How do you maintain a long-term relationship? I’m really nervous my boyfriend is going to cheat on me during break and I want to try to keep things interesting so he won’t, but is it really possible to maintain a relationship with someone you don’t see?

Dear reader,

I find that making all of my lovers stay with me simply requires a few DIY tips from my Pinterest board. Perhaps a bedazzled chain? A papier-mâché box to keep all of the blackmail you have on him?

Maintaining a long-distance relationship is difficult. Sometimes absence makes the heart grow fonder, and other times, it makes both parties fonder for someone who will listen and lots of chocolate ice cream (not that I would know).

The basis of any relationship is trust. If you don’t have trust, you don’t have anything, especially in a long-distance relationship. If you’re this worried about a significant other cheating on you, then why be with him? There is no reason why you shouldn’t be with someone who is genuinely excited and thrilled to be with you — and only you. Christmas break is for visions of sugarplums in your head, not adultery.

Kristin is a junior studying journalism and culture editor of The Post.

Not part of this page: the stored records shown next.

## CuAgS2 (I-42d)
ML-r2SCAN+rVV10 results
energy of cohesion: 3.51 eV atom⁻¹

## Sr8Bi2AsRhI4 (P63/mmc)
ML-r2SCAN+rVV10 results
energy of cohesion: 3.56 eV atom⁻¹

## CsSc2Hf2Sb5 (R-3m)
ML-r²SCAN results
energy of cohesion: 4.26 eV atom⁻¹

## ScPt3Al (Cmmm)
ML-r²SCAN results
energy of cohesion: 6.07 eV atom⁻¹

Sr2RuGa (R3m, No. 160)
functional: ML-r2SCAN+rVV10
predicted bandgap: 0.0 eV

Ca6Fe5Ni (Cmmm, No. 65)
functional: ML-r²SCAN
predicted bandgap: 0.0 eV

Sc2In4Ni9Pt21Cl3 (Cm, No. 8)
functional: ML-PBEsol
predicted bandgap: 0.0 eV

LaZrGe2 (P21/m, No. 11)
functional: ML-r2SCAN+rVV10
predicted bandgap: 0.0 eV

Estimates from a network trained on simulations (not simulated directly)

Formula & Symmetry & Case & Theory & Remark & Result \\
\hline
monoclinic C10H7Br5O2 & Cc & Pb incorporated on the Br sublattice (PbBr), at the allowed chemical potentials that minimize its formation energy & ML-r²SCAN+rVV10 with HSE06 band edges & further charges may be stable & midgap formation energy 2.8 eV \\
Mg5Zn2CdTe5Se3 & I-42m & Zn vacancy, in the growth that favours it most & ML-r²SCAN+rVV10 with HSE06 band edges & further charges may be stable & midgap formation energy 1.3 eV \\
monoclinic CaZrPb2O7 & C2 & Ca-on-Zr antisite defect (CaZr), at the allowed chemical potentials that minimize its formation energy & ML-r²SCAN with HSE06 band edges & further charges may be stable & midgap formation energy 2.6 eV \\
orthorhombic Bi4O4Se3 & Amm2 & Pb incorporated on the Bi sublattice (PbBi) & an ML model of the study of a defect (r²SCAN, against HSE06's band edges) & further charges may be stable & defect formation enthalpy at mid-gap E_F under the growth conditions most favourable to the defect -0.1 eV \\
MgSiN2 & Pna21 & Si on Mg's site, in the growth that favours it most & ML-r²SCAN with HSE06 band edges & further charges may be stable & midgap formation energy 1.9 eV \\
orthorhombic SrGd2O4 & Pnma & interstitial Zn (Zn(i)), at the allowed chemical potentials that minimize its formation energy & ML-r²SCAN with HSE06 band edges & further charges may be stable & midgap formation energy 2.1 eV \\
tetragonal Ag2MgSnS4 & I-4 & Al incorporated on the Sn sublattice (AlSn), at the allowed chemical potentials that minimize its formation energy & ML-r²SCAN with HSE06 band edges & further charges may be stable & midgap formation energy 0.4 eV \\
tetragonal ordered Hg0.2Zn0.8S & I-4 & F incorporated on the S sublattice (FS) & an ML model of the study of a defect (r²SCAN+rVV10, against HSE06's band edges, with one trapped carrier's self-interaction removed) & further charges may be stable & defect formation enthalpy at mid-gap E_F under the growth conditions most favourable to the defect 1.0 eV \\
monoclinic Cd2(SO4)(OH)2 & C2/c & Na incorporated on the Cd sublattice (NaCd), at the allowed chemical potentials that minimize its formation energy & ML-r²SCAN with HSE06 band edges & further charges may be stable & midgap formation energy 0.9 eV \\
trigonal Ba6Zn9Se10S5 & P-3m1 & Zn-on-Ba antisite defect (ZnBa), at the allowed chemical potentials that minimize its formation energy & ML-r²SCAN+rVV10 with HSE06 band edges & further charges may be stable & midgap formation energy 1.2 eV \\
RbLiHfS3 & Cmcm & interstitial H & an ML model of the study of a defect (r²SCAN, against HSE06's band edges) & further charges may be stable & defect formation enthalpy at mid-gap E_F under the growth conditions most favourable to the defect 1.1 eV \\
rhombohedral ordered Cd0.5Zn0.5Te & R3m & Bi incorporated on the Te sublattice (BiTe), at the allowed chemical potentials that minimize its formation energy & ML-r²SCAN+rVV10 with HSE06 band edges & further charges may be stable & midgap formation energy 0.8 eV \\
monoclinic PZT 80/20 & Cm & Hg incorporated on the Pb sublattice (HgPb), at the allowed chemical potentials that minimize its formation energy & ML-r²SCAN with HSE06 band edges & further charges may be stable & midgap formation energy 0.6 eV \\
Be2GeSiAs4 & I-4 & Li on Be's site, in the growth that favours it most & ML-r²SCAN with HSE06 band edges & further charges may be stable & midgap formation energy 0.6 eV \\
PbS & Fm-3m & O on S's site, in the growth that favours it most & ML-r²SCAN+rVV10 with HSE06 band edges & further charges may be stable & midgap formation energy 0.8 eV \\
BaNb2O6 & P21/c & interstitial O, in the growth that favours it most & ML-r²SCAN with HSE06 band edges & further charges may be stable & midgap formation energy 2.1 eV \\
hexagonal W2MoSe6 & P-6m2 & O incorporated on the Se sublattice (OSe), at the allowed chemical potentials that minimize its formation energy & ML-r²SCAN+rVV10 with HSE06 band edges & further charges may be stable & midgap formation energy 0.6 eV \\
rhombohedral copper scandium oxide & R-3m & Mn incorporated on the Cu sublattice (MnCu), at the allowed chemical potentials that minimize its formation energy & ML-r²SCAN with HSE06 band edges & further charges may be stable & midgap formation energy 2.1 eV \\
Be7Si7B2As16 & P-4 & interstitial H & an ML model of the study of a defect (r²SCAN, against HSE06's band edges) & further charges may be stable & defect formation enthalpy at mid-gap E_F under the growth conditions most favourable to the defect 2.0 eV \\
tetragonal MgSnAs2 & I-42d & In incorporated on the Sn sublattice (InSn), at the allowed chemical potentials that minimize its formation energy & ML-r²SCAN+rVV10 with HSE06 band edges & further charges may be stable & midgap formation energy 0.5 eV \\
tetragonal AgHg2GaS4 & I4_1/amd & Ga-on-Hg antisite defect (GaHg), at the allowed chemical potentials that minimize its formation energy & ML-r²SCAN with HSE06 band edges & further charges may be stable & midgap formation energy -0.2 eV \\
monoclinic SnGe2O6 & C2/c & interstitial B (B(i)) & an ML model of the study of a defect (r²SCAN, against HSE06's band edges) & further charges may be stable & defect formation enthalpy at mid-gap E_F under the growth conditions most favourable to the defect 0.0 eV \\
Ra2YSbO6 & P21/c & N on O's site, in the growth that favours it most & ML-r²SCAN with HSE06 band edges & further charges may be stable & midgap formation energy 2.5 eV \\
orthorhombic silicon carbide & Aem2 & interstitial H (H(i)) & an ML model of the study of a defect (r²SCAN, against HSE06's band edges) & further charges may be stable & defect formation enthalpy at mid-gap E_F under the growth conditions most favourable to the defect 2.5 eV \\
monoclinic RhSbAs & P2_1/c & S incorporated on the As sublattice (SAs), at the allowed chemical potentials that minimize its formation energy & ML-r²SCAN with HSE06 band edges & further charges may be stable & midgap formation energy 0.4 eV \\
cubic AlInGa6Sb8 & I-43m & Mg incorporated on the Ga sublattice (MgGa), at the allowed chemical potentials that minimize its formation energy & ML-r²SCAN with HSE06 band edges & further charges may be stable & midgap formation energy 0.3 eV \\
trigonal BaSr2MgGe2O8 & P-3m1 & Mg vacancy (VMg), at the allowed chemical potentials that minimize its formation energy & ML-r²SCAN with HSE06 band edges & further charges may be stable & midgap formation energy 1.2 eV \\
columbite-type zinc metavanadate & - & interstitial H (H(i)), at the allowed chemical potentials that minimize its formation energy & ML-r²SCAN with HSE06 band edges & further charges may be stable & midgap formation energy -0.4 eV \\
WMo2O2S4 & P3m1 & O vacancy, in the growth that favours it most & ML-r²SCAN+rVV10 with HSE06 band edges & further charges may be stable & midgap formation energy 1.5 eV \\
hexagonal yttrium fluoride & P6_3/m & Cd incorporated on the Y sublattice (CdY), at the allowed chemical potentials that minimize its formation energy & ML-r²SCAN with HSE06 band edges & further charges may be stable & midgap formation energy -1.2 eV \\
tetragonal BeGa2O4 & P4_122 & Be self-interstitial (Be(i)), at the allowed chemical potentials that minimize its formation energy & ML-r²SCAN with HSE06 band edges & further charges may be stable & midgap formation energy 1.0 eV \\
orthorhombic ordered CdTe0.75Se0.25 & Pmm2 & N incorporated on the Se sublattice (NSe) & an ML model of the study of a defect (r²SCAN+rVV10, against HSE06's band edges) & further charges may be stable & defect formation enthalpy at mid-gap E_F under the growth conditions most favourable to the defect 2.7 eV \\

I’m going to level with you, nameless questioner: long-term relationships are hard to keep up with, especially once distance becomes a factor.

The distance you’re about to experience, however, will only last about a month, so that’s not nearly as bad as it could be. From the sound of things, the two of you both attend this university and therefore spend more time out of the year in the same town than not.

That said, this all begs the question of why you’re nervous about your beau fooling around with some tail behind your back in his hometown over just a few weeks.

This has to be a guy you can trust to go see his old friends if you want a relationship to work at all, much less over a long period of time.

You even said “really nervous,” qualifying your situation as more than just standard worry. This is disconcerting.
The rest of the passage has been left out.